TikTok is raising the minimum age users have to be to stream live on the platform from 16 to 18, and introducing an ‘adult audience’ flagging system streamers can activate for their live content.
The measures are part of a slew of new safety features being rolled out by the video sharing app, the user base of which is largely comprised of 16-24 year-olds. The move theoretically makes creating live TikTok streams only available to adults, although those younger than 18 will still be able to watch them.
The TikTok minimum age for streaming rise will come into effect on November 23, 2022. Announcing the new measures, TikTok says: “We want our community to make the most of the opportunities LIVE can bring without compromising on safety. We believe these industry-leading updates can further protect the younger members of our community as they start and build their online presence.”
TikTok’s new ‘adult audience’ stream flagging function, announced alongside the minimum streamer age raise, will allow streamers to mark live videos they think are only suitable for those over 18. This function might sound like it’s ushering in the prospect of more racy content, but TikTok gave decidedly non-sexual examples of how it could be used. Nudity and sexual content remain banned on the platform.
Writing about how this 18+ flagging function could be used, TikTok says that “perhaps a comedy routine is better suited for people over age 18. Or, a host may plan to talk about a difficult life experience and they would feel more comfortable knowing the conversation is limited to adults.”
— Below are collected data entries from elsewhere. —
DFT results

## orthorhombic AlGaS3 (Pmm2)
HSE06 results
volume: 22.2 Å³/atom

## trigonal CdMg5Se6 (P3m1)
r2SCAN results
calculated smallest direct gap: 2.302 eV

DFT results

With DFT-r2SCAN, we obtain for C on O's site next to a vacancy of O in monoclinic HfO2 [P21/c] (charge +4, at a 4-fold site of O and a 3-fold site of O, C1 symmetry) a ⟨d(C–O)⟩ over 2 O neighbors of the defect C of 1.502 Å and a total spin moment m_spin of 0 Bohr magnetons.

DFT results

[r2SCAN] AlInGa6Sb6As2 (Imm2): calculated density = 5.300 g/cm3, average nearest-neighbor distance ⟨d_NN⟩ = 2.594 angstrom, lattice constant a = 8.605 angstrom, unit-cell parameter b = 8.609 angstrom, c = 12.18 angstrom, mean In–neighbor distance (4 nearest neighbors) = 2.731 angstrom
[PBE] KMgZn3AsO3 (Amm2): calculated density = 4.069 g/cm3, average nearest-neighbor distance ⟨d_NN⟩ = 2.115 angstrom, lattice constant a = 4.252 angstrom, unit-cell parameter b = 6.426 angstrom, c = 11.42 angstrom, mean Zn–neighbor distance (2 nearest neighbors) = 1.974 angstrom
[PBEsol] InSiGeNbO8 (I-4m2): calculated density = 5.493 g/cm3, average nearest-neighbor distance ⟨d_NN⟩ = 1.760 angstrom, lattice constant a = 6.558 angstrom, c = 6.135 angstrom, mean Si–neighbor distance (4 nearest neighbors) = 1.644 angstrom
[PBEsol] BaSrSbVO6 (Pm): calculated density = 4.985 g/cm3, average nearest-neighbor distance ⟨d_NN⟩ = 1.988 angstrom, lattice constant a = 3.917 angstrom, unit-cell parameter b = 6.191 angstrom, c = 7.045 angstrom, conventional unit cell angle β = 105.7 °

A further safety measure announced by TikTok was the expansion of its word filtering processes, to limit the visibility of comments deemed inappropriate. The function will be widened to add reminder prompts and suggested new keyword blocks.
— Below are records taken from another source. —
Computed values

optB86b-vdW gives Ti₂Y in #166 a near-Fermi-level density of states (DOS, window half-width ≈ 0.2 eV) of 1.425 states/eV per atom and a mean Fermi velocity ⟨v_F⟩ of 2.372 10⁵ m/s.
r2SCAN+SOC gives Al₂B₄Hf₃ in #155 (+1.6% [11̄00] uniaxial strain) a near-Fermi-level density of states (DOS, window half-width ≈ 0.2 eV) of 0.111 states/eV per atom, a strain energy E_s of 2.902 meV/atom and a uniaxial stress (tension positive) of 4.632 GPa.
DFT-HSE06 predicts that CoRu₂ in #15 (remark: doubtful: the cell isn't fully relaxed) has a near-Fermi-level density of states (DOS, window half-width ≈ 0.2 eV) of 0.582 states/eV per atom, a spin polarisation of the electronic states near the Fermi level of -10.68 % and a largest local spin magnetic moment μ_spin of 2.215 Bohr magnetons.
MVS predicts that β1-Cu3Al in Fm-3m has a near-Fermi-level density of states (DOS, window half-width ≈ 0.2 eV) of 0.253 states/eV per atom and a mean Fermi velocity ⟨v_F⟩ of 12.36 10⁵ m/s.
DFT-HSE06 gives Ag₄Sb₂Sr in #166 a near-Fermi-level density of states (DOS, window half-width ≈ 0.2 eV) of 0.096 states/eV per atom.
HSE12s predicts that MgMoZn₂ in #123 has a near-Fermi-level density of states (DOS, window half-width ≈ 0.2 eV) of 0.430 states/eV per atom and a mean Fermi velocity ⟨v_F⟩ of 5.533 10⁵ m/s.
DFT-HSE06 predicts that Li2IrGa in F-43m has a near-Fermi-level density of states (DOS, window half-width ≈ 0.2 eV) of 0.247 states/eV per atom and a mean Fermi velocity ⟨v_F⟩ of 9.752 10⁵ m/s.
DFT-PBEsol gives GaGdIr₃Y in #160 a near-Fermi-level density of states (DOS, window half-width ≈ 0.2 eV) of 0.567 states/eV per atom, a spin polarisation of the electronic states near the Fermi level of 0.40 %, an arithmetic mean of the Voigt and Reuss shear moduli of 67.18 GPa, a VRH Young's modulus of 179.0 GPa, a stiffness matrix element C11 of 304.6 GPa and a stiffness matrix element C12 of 108.2 GPa.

You currently have to be aged at least 13 in most countries to join TikTok, although it’s unlikely that tech-savvy minors would have too many problems circumnavigating age-based streaming bans, should they wish to.
Still, the platform is stringent when it comes to clamping down on sex-related content, despite millions of explicit videos reportedly being submitted to the app.
Some argue that the platform is too stringent when blocking sex-related content. Sextech industry figures such as Anna Lee, creator of the Lioness vibrator, have resorted to speaking in code about things like orgasms and clitorises in TikTok videos to avoid being flagged.
“It’s like their way of going about it is, “We’ll just ban every [sex-related] word or everything that looks phallic,” Lee recently told SEXTECHGUIDE.